With the Rev. Martin Luther King’s landmark March on Washington only 16 years past, AAM had good reason to think such a demonstration would succeed. But urbanites in the D.C. area proved unsympathetic.
When a blizzard hit the capital, farmers used their equipment to help plow the streets and get the city functioning. However, this tended to get lost amid news media accounts of snarled traffic and scarred lawns on the Mall. Headlines like “Harvest of Ill Will” and “The Farmers’ Tantrum” dominated national news.
Conservative columnist James Kilpatrick wrote: “By equating themselves with the hippies, yippies, long-hairs and loonies of the 60s, they have done a disservice to farming generally.”
The ideological trail that led to Jan. 6 began for many in the tractorcade’s aftermath.
After the negative publicity, more than half of AAM’s local chapters closed over the next two years. Some farmers started exploring alternate markets for their grain, such as gasohol. Others discovered common cause with feminists and civil rights advocates, whom they saw as fellow oppressed minorities. For a few, stubborn forms of rural nationalism and racist conspiracy theories became convenient ways to explain their predicaments.
Eastern Colorado and western Kansas played prominent roles. In January 1983, police used mace and tear gas to break up farmers who tried to force their way into the Baca County, Colorado, courthouse to stop a foreclosure auction. A year earlier, 56 people attended an “ecological seminar” near Weskan, on the states’ border, that taught camouflage, hand-to-hand combat, and construction of pipe bombs for home defense.
Through the 1980s, propaganda from the John Birch Society and the posse comitatus started finding its way onto kitchen tables and into after-church socials. Christian Identity literature described Kansas as the site of Armageddon’s “Battle of the Wheat Fields,” when farmers would make their stand against urban Black and Jewish people storming the countryside, looking for food.
In 1985, the FBI and Kansas Crime Prevention Association claimed that foreclosures in the Plains region elevated membership in paramilitary organizations to more than 2 million.

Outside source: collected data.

Output of a DFT surrogate for known or invented materials:

## tetragonal RhMg4CoY (P4/mmm)
ML-r2SCAN results
real permittivity ε′ at 633 nm: -4.6

## tetragonal V4SnRh3La2 (P-4m2)
ML-r2SCAN results
real permittivity ε′ at 633 nm: 1.6

## tetragonal Hf2TeO (I41/amd)
ML-r2SCAN results
real permittivity ε′ at 633 nm: 2.8

## tetragonal ZnSc8S4 (I4/m)
ML-r2SCAN results
real permittivity ε′ at 633 nm: -0.8

## tetragonal Mn3La2Sb4 (P-4m2)
ML-r2SCAN results
real permittivity ε′ at 633 nm: 9.3

## Ca2PdH6 (I4/mmm)
ML-r2SCAN results
real permittivity ε′ at 633 nm: -3.1

## Sc8GeP3O4 (R-3m)
ML-r2SCAN results
real permittivity ε′ at 633 nm: 4.3

## rhombohedral GaPtZr2 (R3m)
ML-r²SCAN+rVV10 results
real permittivity ε′ at 633 nm: 2.2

{"compound": "In0.5625Ga0.4375Sb/In0.125Al0.1875Ga0.6875Sb on InP(001)", "method": "ML-HSE06 + SOC", "remark": "this method failed a lab check", "electron barrier from the first layer into the second [eV]": 0.3}
{"compound": "melt-quenched amorphous Ta2O5-TeO2 (molar ratio 60:40)", "method": "ML-r²SCAN+rVV10", "remark": "a learned potential made the glass", "Young's modulus [GPa]": 79}
{"compound": "amorphous SiO2/HfO2 with an oxide layer of 75% Lu and 25% Nd", "method": "ML-r2SCAN meta-GGA", "remark": "a learned potential made the glass; this method failed a lab check; the HfO2 is largely crystalline", "threshold shift [V]": -0.33}
{"compound": "melt-quenched amorphous Te56Se32Sb12", "method": "ML-r²SCAN+D3", "remark": "a learned potential made the glass", "estimated gap without tail states [eV]": 0.9}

ML-r2SCAN+U predicts that monoclinic Li4Ac2Ti5V5O24 (P2_1/m, no. 11) has a formation energy from the elements of -3.0 eV per atom.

Ho2Ni2Pb (space group Cmmm)
functional: ML-DFT-r2SCAN
imaginary dielectric function ε_2 (interband only) at 1.5 eV: 20.0

SnInRu14 (space group Cmmm)
functional: ML-DFT-r2SCAN
imaginary dielectric function ε_2 (interband only) at 1.5 eV: 57.9

NiLa2Ge2 (space group P4/mbm)
functional: ML-DFT-r2SCAN
imaginary dielectric function ε_2 (interband only) at 1.5 eV: 20.8

PdY4 (space group Ibam)
functional: ML-DFT-r2SCAN
imaginary dielectric function ε_2 (interband only) at 1.5 eV: 20.7

Al7Os4Ba3 (space group Fmmm)
functional: ML-DFT-r2SCAN
imaginary dielectric function ε_2 (interband only) at 1.5 eV: 16.5

La6MgY5 (space group Immm)
functional: ML-DFT-r2SCAN
imaginary dielectric function ε_2 (interband only) at 1.5 eV: 28.1

SnPd8 (space group I4/mmm)
functional: ML-DFT-r2SCAN
imaginary dielectric function ε_2 (interband only) at 1.5 eV: 24.6

ZnCu2Ti8 (space group Cmc21)
functional: ML-DFT-r2SCAN
imaginary dielectric function ε_2 (interband only) at 1.5 eV: 31.4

With some violent exceptions, the militia movement largely spent itself in the 1990s. But thanks to the rhetoric of charismatic politicians, its ideology of armed anti-government resistance and liberal-elite conspiracies, fomented in corrupt Eastern cities, found a home in mainstream conservatism during the decades ahead.
It would be a mistake to exaggerate the rural origins of the insurrection of Jan. 6. Many who stormed the Capitol that day came from cities and suburbs. They were factory workers, Realtors, IT technicians — hardly the kind of angry pickup-driving types often assumed in stereotypes about Trump supporters.
But that event did culminate from, and contribute to, a growing city-country split that becomes more evident with each election.
Kansas leaders ignore this history at their peril.